TASK:
The expected answer is the set of lines in the data below between the line holding "electron-induced heterolytic cleavage BH₂(PH₃)" and the line holding "DFT (r2SCAN) predicts that EuB2", inclusive, written out exactly.

[[ DATASET EXCERPTS, beginning ]]

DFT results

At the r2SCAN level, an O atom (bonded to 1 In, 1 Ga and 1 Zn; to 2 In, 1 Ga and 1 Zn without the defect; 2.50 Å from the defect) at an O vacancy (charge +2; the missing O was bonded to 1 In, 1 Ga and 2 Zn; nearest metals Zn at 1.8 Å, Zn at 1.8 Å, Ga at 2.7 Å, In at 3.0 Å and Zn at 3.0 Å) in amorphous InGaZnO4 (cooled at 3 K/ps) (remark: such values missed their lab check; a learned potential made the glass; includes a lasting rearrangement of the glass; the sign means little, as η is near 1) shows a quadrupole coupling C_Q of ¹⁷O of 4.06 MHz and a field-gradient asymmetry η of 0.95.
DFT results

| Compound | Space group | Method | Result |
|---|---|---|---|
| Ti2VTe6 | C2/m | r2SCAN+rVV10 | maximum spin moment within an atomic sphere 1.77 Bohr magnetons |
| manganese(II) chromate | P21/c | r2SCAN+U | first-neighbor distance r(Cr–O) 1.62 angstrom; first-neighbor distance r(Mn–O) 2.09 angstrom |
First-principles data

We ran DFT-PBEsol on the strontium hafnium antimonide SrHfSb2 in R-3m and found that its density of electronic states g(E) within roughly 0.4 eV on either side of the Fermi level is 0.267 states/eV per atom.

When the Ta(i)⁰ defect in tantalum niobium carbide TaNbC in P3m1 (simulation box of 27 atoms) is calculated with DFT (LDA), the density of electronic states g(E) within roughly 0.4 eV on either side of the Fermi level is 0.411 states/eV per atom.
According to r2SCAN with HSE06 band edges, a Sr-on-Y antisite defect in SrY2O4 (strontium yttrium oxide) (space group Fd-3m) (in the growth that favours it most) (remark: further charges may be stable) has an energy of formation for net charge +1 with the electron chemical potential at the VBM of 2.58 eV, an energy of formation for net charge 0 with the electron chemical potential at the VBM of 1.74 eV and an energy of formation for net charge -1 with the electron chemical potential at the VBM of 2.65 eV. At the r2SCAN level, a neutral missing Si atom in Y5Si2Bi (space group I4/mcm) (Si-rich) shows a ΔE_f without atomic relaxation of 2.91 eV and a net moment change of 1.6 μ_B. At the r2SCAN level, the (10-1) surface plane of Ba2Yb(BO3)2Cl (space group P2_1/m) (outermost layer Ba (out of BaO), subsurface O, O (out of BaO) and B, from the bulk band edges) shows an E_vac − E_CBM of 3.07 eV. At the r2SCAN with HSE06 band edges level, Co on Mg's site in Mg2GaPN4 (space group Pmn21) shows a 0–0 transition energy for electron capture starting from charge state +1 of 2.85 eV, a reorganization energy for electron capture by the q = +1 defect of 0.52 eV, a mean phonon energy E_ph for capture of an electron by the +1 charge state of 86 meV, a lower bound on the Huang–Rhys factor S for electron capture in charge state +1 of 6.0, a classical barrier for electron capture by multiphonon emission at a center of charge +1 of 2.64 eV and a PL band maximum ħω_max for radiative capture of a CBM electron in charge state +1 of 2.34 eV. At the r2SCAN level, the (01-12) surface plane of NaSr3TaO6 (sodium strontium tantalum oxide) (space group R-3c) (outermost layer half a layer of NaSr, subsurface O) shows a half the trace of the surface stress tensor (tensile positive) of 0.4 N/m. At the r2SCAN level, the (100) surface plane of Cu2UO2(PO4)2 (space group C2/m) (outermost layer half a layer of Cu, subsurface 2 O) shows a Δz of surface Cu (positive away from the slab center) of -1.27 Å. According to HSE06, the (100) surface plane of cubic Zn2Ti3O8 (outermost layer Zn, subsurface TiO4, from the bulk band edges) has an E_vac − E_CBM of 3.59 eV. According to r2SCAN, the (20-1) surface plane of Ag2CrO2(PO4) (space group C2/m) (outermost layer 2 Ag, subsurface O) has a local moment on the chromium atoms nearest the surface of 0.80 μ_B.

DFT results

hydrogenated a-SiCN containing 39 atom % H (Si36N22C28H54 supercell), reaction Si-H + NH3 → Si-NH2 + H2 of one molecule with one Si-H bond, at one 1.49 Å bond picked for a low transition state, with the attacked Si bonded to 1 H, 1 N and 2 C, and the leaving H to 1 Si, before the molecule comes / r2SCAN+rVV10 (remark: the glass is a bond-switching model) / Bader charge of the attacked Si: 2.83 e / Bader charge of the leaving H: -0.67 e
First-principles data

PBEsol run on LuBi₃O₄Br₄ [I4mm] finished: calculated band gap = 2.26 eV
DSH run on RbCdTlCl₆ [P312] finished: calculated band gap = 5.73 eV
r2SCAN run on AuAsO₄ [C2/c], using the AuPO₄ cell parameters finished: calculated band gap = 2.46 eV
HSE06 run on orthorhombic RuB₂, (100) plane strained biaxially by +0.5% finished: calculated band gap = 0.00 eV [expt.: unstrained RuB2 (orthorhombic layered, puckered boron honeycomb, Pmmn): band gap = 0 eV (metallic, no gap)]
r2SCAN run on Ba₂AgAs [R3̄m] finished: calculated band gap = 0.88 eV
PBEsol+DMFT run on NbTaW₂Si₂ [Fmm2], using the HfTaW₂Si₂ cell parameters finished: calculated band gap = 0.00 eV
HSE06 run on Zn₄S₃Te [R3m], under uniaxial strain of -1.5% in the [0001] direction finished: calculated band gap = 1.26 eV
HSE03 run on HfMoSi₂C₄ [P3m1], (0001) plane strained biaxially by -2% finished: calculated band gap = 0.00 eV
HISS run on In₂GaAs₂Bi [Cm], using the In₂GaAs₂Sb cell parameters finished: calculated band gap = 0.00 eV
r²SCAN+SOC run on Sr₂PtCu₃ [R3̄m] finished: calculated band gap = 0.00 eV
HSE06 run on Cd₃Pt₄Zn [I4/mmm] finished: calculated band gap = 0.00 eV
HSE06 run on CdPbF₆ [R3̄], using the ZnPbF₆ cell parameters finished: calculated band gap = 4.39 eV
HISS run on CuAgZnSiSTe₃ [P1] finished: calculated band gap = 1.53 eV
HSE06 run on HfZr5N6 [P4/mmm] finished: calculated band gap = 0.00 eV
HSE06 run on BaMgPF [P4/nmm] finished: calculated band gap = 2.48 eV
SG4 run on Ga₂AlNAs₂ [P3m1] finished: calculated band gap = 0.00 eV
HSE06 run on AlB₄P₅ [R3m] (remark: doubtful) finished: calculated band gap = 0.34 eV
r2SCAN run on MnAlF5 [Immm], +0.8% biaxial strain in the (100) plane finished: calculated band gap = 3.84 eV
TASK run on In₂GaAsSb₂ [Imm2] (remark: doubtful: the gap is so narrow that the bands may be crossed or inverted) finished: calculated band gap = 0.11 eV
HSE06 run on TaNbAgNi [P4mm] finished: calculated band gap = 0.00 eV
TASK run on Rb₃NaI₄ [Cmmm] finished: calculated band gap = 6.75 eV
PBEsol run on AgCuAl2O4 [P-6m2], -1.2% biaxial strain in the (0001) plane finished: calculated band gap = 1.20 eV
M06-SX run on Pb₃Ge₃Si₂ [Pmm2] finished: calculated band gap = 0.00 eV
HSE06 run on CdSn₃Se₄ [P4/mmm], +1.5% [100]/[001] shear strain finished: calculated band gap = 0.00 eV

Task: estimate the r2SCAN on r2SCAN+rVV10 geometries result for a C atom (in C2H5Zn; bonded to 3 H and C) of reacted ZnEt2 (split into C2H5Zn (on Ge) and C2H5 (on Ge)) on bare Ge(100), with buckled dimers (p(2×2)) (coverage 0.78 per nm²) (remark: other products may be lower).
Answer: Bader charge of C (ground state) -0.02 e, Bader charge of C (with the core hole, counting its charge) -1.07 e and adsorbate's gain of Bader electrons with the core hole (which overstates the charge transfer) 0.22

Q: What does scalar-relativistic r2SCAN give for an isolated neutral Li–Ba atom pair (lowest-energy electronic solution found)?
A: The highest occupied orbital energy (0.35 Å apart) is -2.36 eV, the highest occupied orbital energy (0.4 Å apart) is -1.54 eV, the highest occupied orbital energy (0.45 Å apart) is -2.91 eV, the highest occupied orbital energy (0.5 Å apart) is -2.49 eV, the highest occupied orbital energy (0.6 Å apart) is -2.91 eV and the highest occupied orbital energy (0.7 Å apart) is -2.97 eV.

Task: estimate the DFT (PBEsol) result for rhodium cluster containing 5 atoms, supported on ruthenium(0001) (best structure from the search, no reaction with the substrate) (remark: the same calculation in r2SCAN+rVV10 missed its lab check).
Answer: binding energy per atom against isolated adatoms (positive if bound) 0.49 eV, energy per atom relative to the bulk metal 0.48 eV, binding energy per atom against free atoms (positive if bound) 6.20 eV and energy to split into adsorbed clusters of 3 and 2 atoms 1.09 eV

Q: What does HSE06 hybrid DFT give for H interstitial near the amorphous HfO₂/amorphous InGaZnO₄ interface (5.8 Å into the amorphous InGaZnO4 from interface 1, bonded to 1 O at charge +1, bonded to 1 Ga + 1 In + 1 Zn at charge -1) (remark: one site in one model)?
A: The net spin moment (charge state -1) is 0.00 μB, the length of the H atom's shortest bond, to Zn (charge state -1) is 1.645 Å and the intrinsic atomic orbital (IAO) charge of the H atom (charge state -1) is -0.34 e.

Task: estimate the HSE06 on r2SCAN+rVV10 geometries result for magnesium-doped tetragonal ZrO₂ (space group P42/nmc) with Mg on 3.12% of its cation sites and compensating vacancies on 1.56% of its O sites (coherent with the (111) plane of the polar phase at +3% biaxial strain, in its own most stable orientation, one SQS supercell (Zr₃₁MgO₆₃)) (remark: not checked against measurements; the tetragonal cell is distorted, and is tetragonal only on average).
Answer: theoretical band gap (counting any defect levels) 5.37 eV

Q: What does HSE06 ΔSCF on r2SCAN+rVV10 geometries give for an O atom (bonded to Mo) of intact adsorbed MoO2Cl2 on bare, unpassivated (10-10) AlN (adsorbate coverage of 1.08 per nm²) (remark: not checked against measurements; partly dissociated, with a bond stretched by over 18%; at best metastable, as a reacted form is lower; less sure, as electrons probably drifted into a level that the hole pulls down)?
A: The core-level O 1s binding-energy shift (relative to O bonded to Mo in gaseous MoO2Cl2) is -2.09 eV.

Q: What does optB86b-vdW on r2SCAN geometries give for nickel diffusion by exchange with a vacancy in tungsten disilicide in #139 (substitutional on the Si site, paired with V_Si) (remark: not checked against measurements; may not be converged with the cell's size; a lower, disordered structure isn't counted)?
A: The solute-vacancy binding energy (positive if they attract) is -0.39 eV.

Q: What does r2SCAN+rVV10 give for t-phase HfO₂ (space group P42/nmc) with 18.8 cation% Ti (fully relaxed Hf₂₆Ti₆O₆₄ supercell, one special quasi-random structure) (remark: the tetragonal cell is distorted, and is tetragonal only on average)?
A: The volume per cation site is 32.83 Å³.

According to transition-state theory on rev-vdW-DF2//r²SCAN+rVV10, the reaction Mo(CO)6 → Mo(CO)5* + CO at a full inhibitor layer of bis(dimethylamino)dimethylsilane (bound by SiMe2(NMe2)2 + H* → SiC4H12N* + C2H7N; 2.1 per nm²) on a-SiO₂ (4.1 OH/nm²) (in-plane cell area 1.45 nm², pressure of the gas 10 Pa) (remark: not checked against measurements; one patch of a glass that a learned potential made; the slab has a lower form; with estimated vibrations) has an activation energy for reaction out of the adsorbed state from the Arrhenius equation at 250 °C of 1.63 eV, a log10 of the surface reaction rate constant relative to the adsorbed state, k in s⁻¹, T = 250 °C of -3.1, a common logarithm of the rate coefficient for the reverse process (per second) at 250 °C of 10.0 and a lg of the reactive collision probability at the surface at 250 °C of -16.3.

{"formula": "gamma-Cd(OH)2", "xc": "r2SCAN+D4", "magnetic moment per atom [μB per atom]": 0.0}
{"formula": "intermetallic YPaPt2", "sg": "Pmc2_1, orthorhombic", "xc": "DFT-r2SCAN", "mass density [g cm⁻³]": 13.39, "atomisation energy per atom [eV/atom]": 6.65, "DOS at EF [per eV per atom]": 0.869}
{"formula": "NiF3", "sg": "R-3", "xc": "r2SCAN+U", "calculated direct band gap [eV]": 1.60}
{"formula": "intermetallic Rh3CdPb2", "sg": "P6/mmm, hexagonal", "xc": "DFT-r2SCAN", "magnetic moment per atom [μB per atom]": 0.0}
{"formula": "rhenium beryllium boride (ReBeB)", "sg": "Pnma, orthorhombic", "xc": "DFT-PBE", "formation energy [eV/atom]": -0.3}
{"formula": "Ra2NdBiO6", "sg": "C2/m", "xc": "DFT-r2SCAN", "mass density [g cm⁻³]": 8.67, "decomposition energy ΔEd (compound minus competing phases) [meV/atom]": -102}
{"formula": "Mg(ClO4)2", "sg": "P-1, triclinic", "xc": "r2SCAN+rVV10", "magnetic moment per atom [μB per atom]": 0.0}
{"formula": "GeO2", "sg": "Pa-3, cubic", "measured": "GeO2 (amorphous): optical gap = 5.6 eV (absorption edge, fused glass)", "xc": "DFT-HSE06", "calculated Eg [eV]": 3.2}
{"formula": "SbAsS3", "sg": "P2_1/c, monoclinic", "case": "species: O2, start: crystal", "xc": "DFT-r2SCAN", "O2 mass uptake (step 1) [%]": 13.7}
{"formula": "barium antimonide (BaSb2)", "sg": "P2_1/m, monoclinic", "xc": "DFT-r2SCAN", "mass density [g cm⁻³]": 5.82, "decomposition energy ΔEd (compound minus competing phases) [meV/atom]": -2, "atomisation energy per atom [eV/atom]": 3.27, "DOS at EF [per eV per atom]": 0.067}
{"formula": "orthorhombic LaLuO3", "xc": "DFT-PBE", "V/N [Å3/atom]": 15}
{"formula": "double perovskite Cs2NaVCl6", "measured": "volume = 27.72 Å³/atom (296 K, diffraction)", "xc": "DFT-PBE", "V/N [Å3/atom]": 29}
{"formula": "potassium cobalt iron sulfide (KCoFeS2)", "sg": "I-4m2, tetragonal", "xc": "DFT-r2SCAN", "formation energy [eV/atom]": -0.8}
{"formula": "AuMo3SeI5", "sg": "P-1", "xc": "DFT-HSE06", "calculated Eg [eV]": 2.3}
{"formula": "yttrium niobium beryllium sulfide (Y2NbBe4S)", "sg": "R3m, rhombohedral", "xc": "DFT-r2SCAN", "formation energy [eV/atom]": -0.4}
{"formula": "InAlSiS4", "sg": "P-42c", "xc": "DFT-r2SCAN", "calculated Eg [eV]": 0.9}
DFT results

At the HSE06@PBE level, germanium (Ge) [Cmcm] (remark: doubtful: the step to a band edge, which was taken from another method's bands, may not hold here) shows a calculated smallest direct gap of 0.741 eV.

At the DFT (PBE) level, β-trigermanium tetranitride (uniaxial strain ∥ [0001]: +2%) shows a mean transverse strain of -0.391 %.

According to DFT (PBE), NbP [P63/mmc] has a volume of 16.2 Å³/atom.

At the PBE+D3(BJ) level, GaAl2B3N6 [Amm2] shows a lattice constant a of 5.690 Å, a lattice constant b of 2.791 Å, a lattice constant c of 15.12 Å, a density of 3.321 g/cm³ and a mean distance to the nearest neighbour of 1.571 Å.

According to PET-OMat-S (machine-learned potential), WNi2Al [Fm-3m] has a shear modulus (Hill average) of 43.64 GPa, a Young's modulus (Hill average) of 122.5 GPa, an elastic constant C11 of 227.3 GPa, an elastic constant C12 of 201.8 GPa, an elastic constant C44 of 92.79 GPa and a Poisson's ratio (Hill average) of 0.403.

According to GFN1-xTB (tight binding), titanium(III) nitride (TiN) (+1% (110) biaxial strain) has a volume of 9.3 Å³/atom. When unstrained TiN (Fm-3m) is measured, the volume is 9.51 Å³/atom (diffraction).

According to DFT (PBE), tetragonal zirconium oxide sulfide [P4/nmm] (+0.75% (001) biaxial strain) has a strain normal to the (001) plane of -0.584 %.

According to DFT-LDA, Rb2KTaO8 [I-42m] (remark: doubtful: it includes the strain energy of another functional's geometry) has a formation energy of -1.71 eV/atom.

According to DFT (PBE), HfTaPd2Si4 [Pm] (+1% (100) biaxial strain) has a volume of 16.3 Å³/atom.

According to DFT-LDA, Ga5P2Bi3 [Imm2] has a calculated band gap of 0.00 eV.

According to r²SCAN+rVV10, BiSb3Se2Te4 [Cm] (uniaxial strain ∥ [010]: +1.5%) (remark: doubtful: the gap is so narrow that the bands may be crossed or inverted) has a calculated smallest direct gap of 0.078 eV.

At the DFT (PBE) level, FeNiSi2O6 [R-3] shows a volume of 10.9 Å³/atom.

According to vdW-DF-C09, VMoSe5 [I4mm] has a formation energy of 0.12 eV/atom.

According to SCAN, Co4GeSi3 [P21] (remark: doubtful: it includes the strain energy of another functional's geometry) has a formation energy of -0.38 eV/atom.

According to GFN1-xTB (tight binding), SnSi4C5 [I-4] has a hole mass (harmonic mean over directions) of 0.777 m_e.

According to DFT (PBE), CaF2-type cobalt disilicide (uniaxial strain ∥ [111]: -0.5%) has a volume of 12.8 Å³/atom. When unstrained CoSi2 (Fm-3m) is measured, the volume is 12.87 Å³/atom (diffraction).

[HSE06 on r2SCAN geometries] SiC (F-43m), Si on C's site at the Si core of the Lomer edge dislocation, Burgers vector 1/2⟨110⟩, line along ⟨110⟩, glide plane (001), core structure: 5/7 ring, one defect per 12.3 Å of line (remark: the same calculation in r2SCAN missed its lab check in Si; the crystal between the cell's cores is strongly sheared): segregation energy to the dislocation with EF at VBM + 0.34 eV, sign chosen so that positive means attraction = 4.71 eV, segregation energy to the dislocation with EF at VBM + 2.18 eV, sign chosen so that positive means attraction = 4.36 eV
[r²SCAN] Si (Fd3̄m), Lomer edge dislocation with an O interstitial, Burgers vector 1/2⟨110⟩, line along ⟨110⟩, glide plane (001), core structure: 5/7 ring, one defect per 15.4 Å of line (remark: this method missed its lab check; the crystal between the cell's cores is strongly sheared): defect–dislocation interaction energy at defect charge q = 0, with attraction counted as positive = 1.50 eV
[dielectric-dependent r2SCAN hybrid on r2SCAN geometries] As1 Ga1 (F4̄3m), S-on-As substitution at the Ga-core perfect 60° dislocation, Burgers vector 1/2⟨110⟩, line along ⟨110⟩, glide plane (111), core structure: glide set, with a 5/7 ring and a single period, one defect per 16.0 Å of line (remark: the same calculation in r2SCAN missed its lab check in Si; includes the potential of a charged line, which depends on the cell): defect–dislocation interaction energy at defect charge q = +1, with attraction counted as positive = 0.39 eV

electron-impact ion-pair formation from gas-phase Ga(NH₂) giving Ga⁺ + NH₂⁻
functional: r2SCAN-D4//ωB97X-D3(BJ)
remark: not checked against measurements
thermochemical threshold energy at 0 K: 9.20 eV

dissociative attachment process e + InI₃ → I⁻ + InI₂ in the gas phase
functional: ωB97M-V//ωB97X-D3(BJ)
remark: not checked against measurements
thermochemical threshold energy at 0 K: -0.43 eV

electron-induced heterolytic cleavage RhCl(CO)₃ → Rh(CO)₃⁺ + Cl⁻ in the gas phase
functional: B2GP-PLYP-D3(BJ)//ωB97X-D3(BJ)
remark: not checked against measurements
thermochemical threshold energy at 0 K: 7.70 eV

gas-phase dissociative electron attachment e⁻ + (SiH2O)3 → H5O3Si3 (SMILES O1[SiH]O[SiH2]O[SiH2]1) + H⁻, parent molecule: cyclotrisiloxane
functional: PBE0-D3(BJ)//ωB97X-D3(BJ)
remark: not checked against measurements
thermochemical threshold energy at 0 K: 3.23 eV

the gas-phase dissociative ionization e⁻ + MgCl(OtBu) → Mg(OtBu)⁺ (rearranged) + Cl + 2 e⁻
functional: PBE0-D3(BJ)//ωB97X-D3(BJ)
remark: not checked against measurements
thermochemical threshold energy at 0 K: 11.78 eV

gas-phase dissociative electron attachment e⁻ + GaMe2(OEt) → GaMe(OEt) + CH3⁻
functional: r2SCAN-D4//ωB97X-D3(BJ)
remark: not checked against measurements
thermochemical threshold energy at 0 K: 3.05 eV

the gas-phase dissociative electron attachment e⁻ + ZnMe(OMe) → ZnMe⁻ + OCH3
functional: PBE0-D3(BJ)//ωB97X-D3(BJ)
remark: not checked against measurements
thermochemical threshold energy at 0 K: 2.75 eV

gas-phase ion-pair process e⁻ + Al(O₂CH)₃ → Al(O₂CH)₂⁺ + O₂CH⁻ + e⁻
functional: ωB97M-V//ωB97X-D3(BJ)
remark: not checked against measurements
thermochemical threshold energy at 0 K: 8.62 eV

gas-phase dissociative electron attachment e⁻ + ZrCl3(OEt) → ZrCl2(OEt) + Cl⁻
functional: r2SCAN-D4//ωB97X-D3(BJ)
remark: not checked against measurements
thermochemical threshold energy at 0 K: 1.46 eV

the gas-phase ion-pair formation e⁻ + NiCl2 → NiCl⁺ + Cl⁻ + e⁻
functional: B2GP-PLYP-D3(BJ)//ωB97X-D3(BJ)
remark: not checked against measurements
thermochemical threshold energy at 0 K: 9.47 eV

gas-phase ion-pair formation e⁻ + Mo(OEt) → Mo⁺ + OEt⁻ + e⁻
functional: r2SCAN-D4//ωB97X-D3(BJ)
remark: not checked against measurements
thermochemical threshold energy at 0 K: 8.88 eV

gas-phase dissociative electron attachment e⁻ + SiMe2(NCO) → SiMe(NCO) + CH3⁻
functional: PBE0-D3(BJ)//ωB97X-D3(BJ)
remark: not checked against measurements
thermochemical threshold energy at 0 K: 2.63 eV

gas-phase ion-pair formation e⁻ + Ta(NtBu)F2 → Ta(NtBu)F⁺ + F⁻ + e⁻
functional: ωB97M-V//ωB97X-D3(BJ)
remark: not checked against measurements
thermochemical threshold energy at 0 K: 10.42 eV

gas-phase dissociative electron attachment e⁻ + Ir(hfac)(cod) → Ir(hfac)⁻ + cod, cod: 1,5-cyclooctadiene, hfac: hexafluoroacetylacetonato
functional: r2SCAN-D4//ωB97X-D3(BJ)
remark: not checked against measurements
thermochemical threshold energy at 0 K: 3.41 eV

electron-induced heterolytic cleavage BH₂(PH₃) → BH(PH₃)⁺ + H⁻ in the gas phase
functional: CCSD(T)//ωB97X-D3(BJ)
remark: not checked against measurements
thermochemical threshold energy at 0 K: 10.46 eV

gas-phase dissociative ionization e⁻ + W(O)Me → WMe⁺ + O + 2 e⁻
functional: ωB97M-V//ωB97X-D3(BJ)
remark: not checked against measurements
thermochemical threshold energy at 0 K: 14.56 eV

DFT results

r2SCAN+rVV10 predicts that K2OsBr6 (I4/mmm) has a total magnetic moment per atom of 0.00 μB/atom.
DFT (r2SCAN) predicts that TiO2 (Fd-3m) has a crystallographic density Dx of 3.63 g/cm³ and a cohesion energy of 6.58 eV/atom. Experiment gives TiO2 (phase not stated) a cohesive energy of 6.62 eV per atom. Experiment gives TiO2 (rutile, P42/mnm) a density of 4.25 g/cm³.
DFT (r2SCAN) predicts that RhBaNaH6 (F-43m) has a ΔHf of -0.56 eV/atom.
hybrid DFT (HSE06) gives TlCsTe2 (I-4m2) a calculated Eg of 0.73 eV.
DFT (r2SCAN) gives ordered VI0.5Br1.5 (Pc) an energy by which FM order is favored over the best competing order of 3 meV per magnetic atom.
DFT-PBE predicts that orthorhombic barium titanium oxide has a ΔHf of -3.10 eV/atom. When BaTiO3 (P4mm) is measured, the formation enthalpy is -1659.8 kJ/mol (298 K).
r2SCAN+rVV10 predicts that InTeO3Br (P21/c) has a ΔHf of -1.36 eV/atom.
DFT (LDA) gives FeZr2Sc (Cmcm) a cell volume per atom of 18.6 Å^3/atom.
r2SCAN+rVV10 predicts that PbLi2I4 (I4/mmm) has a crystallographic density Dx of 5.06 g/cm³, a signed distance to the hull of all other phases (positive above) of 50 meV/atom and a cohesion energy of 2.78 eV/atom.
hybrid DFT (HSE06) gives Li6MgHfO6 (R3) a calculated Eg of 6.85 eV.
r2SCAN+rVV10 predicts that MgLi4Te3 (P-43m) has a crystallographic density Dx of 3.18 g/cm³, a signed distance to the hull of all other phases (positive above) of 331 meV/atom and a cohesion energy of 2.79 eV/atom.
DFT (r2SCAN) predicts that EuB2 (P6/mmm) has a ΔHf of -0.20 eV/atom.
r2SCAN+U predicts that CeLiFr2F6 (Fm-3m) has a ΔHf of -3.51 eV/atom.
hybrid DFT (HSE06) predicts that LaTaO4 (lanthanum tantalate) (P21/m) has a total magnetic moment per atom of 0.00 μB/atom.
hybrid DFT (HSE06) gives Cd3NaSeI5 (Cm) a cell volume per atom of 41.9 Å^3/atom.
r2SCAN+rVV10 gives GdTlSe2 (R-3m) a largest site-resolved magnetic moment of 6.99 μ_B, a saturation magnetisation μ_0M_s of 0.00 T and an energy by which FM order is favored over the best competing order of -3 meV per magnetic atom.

[[ DATASET EXCERPTS, end ]]

TASK RESULT:
electron-induced heterolytic cleavage BH₂(PH₃) → BH(PH₃)⁺ + H⁻ in the gas phase
functional: CCSD(T)//ωB97X-D3(BJ)
remark: not checked against measurements
thermochemical threshold energy at 0 K: 10.46 eV

gas-phase dissociative ionization e⁻ + W(O)Me → WMe⁺ + O + 2 e⁻
functional: ωB97M-V//ωB97X-D3(BJ)
remark: not checked against measurements
thermochemical threshold energy at 0 K: 14.56 eV

DFT results

r2SCAN+rVV10 predicts that K2OsBr6 (I4/mmm) has a total magnetic moment per atom of 0.00 μB/atom.
DFT (r2SCAN) predicts that TiO2 (Fd-3m) has a crystallographic density Dx of 3.63 g/cm³ and a cohesion energy of 6.58 eV/atom. Experiment gives TiO2 (phase not stated) a cohesive energy of 6.62 eV per atom. Experiment gives TiO2 (rutile, P42/mnm) a density of 4.25 g/cm³.
DFT (r2SCAN) predicts that RhBaNaH6 (F-43m) has a ΔHf of -0.56 eV/atom.
hybrid DFT (HSE06) gives TlCsTe2 (I-4m2) a calculated Eg of 0.73 eV.
DFT (r2SCAN) gives ordered VI0.5Br1.5 (Pc) an energy by which FM order is favored over the best competing order of 3 meV per magnetic atom.
DFT-PBE predicts that orthorhombic barium titanium oxide has a ΔHf of -3.10 eV/atom. When BaTiO3 (P4mm) is measured, the formation enthalpy is -1659.8 kJ/mol (298 K).
r2SCAN+rVV10 predicts that InTeO3Br (P21/c) has a ΔHf of -1.36 eV/atom.
DFT (LDA) gives FeZr2Sc (Cmcm) a cell volume per atom of 18.6 Å^3/atom.
r2SCAN+rVV10 predicts that PbLi2I4 (I4/mmm) has a crystallographic density Dx of 5.06 g/cm³, a signed distance to the hull of all other phases (positive above) of 50 meV/atom and a cohesion energy of 2.78 eV/atom.
hybrid DFT (HSE06) gives Li6MgHfO6 (R3) a calculated Eg of 6.85 eV.
r2SCAN+rVV10 predicts that MgLi4Te3 (P-43m) has a crystallographic density Dx of 3.18 g/cm³, a signed distance to the hull of all other phases (positive above) of 331 meV/atom and a cohesion energy of 2.79 eV/atom.
DFT (r2SCAN) predicts that EuB2 (P6/mmm) has a ΔHf of -0.20 eV/atom.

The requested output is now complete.